Frank Lampard insisted that the travelling Everton fans’ opinions ‘were right’ after they watched their club suffer a second defeat to AFC Bournemouth within a week, writes the Liverpool World.
The Toffees lost 4-1 to the Cherries in the Carabao Cup third round on Tuesday at the Vitality Stadium. Lampard changed his entire starting line-up for that clash and gave fringe players run-outs.
Everton had been expected to improve markedly for the Premier League encounter on the south coast. And despite Lampard restoring his key players to the team – including the likes of Jordan Pickford, James Tarkowski, Conor Coady and Alex Iwobi – the Blues succumbed to a humbling 3-0 loss.
As a result, the away supporters were irate at the full-time whistle – which Lampard could understand.
The Everton chief said at his post-match press conference: “Poor performance, poor result – very clear. Not good enough for Everton.

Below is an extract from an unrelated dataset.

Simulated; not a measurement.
{"formula": "SrAg5", "space_group": "P6/mmm", "property": "optical response and colour of a metal", "method": {"name": "r²SCAN", "program": "dft", "known_error": "In our tests on 21 metals, its reflectance near 633 nm missed the measured one by 4 percentage points in the median, but by 19 to 28 in copper, TiN and AuAl₂, and in an earlier test by 38 in VN."}, "notes": ["The spectrum is that of independent particles, without local fields or spin–orbit coupling. The free electrons' damping isn't calculated, but taken as 0.1 eV. The transitions between bands are smeared by 0.1 eV, and their lifetimes, which would smooth peaks and dips, are left out.", "A reflectance is a flat surface's at normal incidence, and the colour is that of its mirror reflection in daylight. They and ε are means over polarisations. The film is free-standing and has that mean ε, and the sunlight is AM1.5G. The sphere is far smaller than the wavelength, and a value for a range is a mean over photon energy.", "r²SCAN puts the filled d bands of Ag too high, so any transitions from them begin too low, in a true metal by some tenths of an eV.", "The lowest plasmon is taken as the first energy at which ε₁ rises through zero with an ε₂ under 2, or under 5 if that zero is sharp. The strongest peak of energy loss can lie far higher."], "values": {"unscreened_plasma_energy_of_free_electrons_eV": 6.5, "least_unscreened_plasma_energy_over_polarisations_eV": 5.47, "polarisation_of_plasmon_and_onset": "along c", "lowest_plasmon_eV": 3.41, "interband_onset_eV": null, "width_of_clear_window_above_plasmon_eV": 0.0, "reflectance_percent": {"450 nm": 76, "550 nm": 81, "633 nm": 83, "650 nm": 83}, "permittivity_at_633_nm": {"ε1": -15, "ε2": 6.4}, "interband_ε2": {"0.5 eV": 23, "0.75 eV": 17, "1 eV": 18, "1.25 eV": 17, "1.5 eV": 15, "2 eV": 5.5, "3 eV": 1.6, "5 eV": 3.9}, "plasmonic_quality_−ε1/ε2_at_633_nm": 2.3, "colour_CIELAB": {"L*": 92, "a*": 0, "b*": 4, "C*": 4}, "sunlight_absorbed_by_an_opaque_piece_percent": 21, "daylight_through_a_10_nm_film_percent": 50, "width_of_hyperbolic_range_eV": 0.0, "absorption_of_a_small_sphere_in_water_um2_per_um3": {"400 to 700 nm": 57, "700 to 1350 nm": 3.1}, "mean_interband_ε2_from_800_to_2500_nm": 17}, "structure": {"cell": {"a": 5.705, "c": 4.604}, "sites": [["Sr", "1a", 0, 0, 0], ["Ag", "2c", "1/3", "2/3", 0], ["Ag", "3g", 0.5, 0, 0.5]], "relaxed_in": "r²SCAN", "starting_structure": "a measured one from the Crystallography Open Database"}, "ground_state": {"method": "r²SCAN", "program": "dft", "energy_above_hull_meV_per_atom": 0, "magnetic_order": "none"}, "notes_on_the_results": {"notes": ["The free electrons' plasma energy is 6.50 eV (5.5 across c and 8.2 along c). The plasmon is given for light polarised along c, where the crystal conducts best. With the transitions between bands, the lowest plasmon lies at 3.41 eV, where that polarisation's ε₁ rises through zero and ε₂, with the free electrons' part, is 1.1.", "Up to 8 eV, the mean ε₂ of the transitions between bands has a local peak of 4.6 at 4.4 eV. For light polarised along c, the ε₂ of the transitions between bands is already over 1 at 0.3 eV, the lowest energy that is looked at, so no onset is given. But it falls under 1 higher up. Counting only energies below 5 eV, it stays there longest from 1.82 eV, and that stretch ends at 3.42 eV. It stays under 1 from the plasmon up to 3.42 eV, which is a clear window of 0.00 eV, less than the transitions are smeared by.", "At 633 nm, by axis, ε is −14 + 8.7i across c and −16 + 1.8i along c. Depending on the polarisation, it reflects 77% across c and 95% along c, a contrast of 17 points by the unrounded values.", "Between 0.5 and 5 eV, a small sphere of it in water absorbs with its most prominent peak at 3.01 eV, where its cross-section for each volume is 241 μm² per μm³ and ε is −3.5 + 0.73i. The sphere's plasmon needs ε₁ near −3.5 and a small ε₂.", "From 3.76 eV to 4.50 eV, ε₁ is negative for one polarisation and positive for another, and that is the widest of several such stretches. But to count as hyperbolic it has to be larger in size than ε₂ in both, and no such range is 0.05 eV wide. Within that stretch it comes nearest at 4.06 eV, where ε is 1.3 + 4.1i across c and −1.0 + 3.2i along c."]}, "run_times": {"this_property": ["r²SCAN single point with independent-particle optics (6 atoms, 640 k-points, 43 empty bands): 13 min on 4 vCPUs (AMD EPYC)."]}}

“Firstly, the fans have a right to be disappointed because they’ve come down here twice this week and seen poor performances and before that, we’ve been going OK. And then they see that there are performances that they don’t like.
“So when we’re pleased they’re happy after [Crystal] Palace – and when we’re pleased they give us a welcome (to Goodison Park) – we have to understand they can voice their opinion. And their opinions were right today.
“The players have to accept that the fans have a right to voice their opinions – and again they were right today.
“What was important was the fans go over to the fans. They have travelled down, they have to go over. The players, albeit the performance wasn’t good enough, they’re not bad lads and the performance we have to speak about on a footballing level, they’re not bad lads.
“It was a case of going over and coming back off. It’s not a nice moment but sometimes you have to suck it up and be humble that the performance wasn’t good enough. It’s not a moment to clap and cheer, we get that. We’ve had that at other times.
“It’s a moment to go over and show – certainly appreciation is not the word – the fact they’re there and it’s not good enough. Every footballer has gone through those moments, I’ve been there many-a-time and it was important the players went over. The rest was pure emotional, which was understandable at the same time.”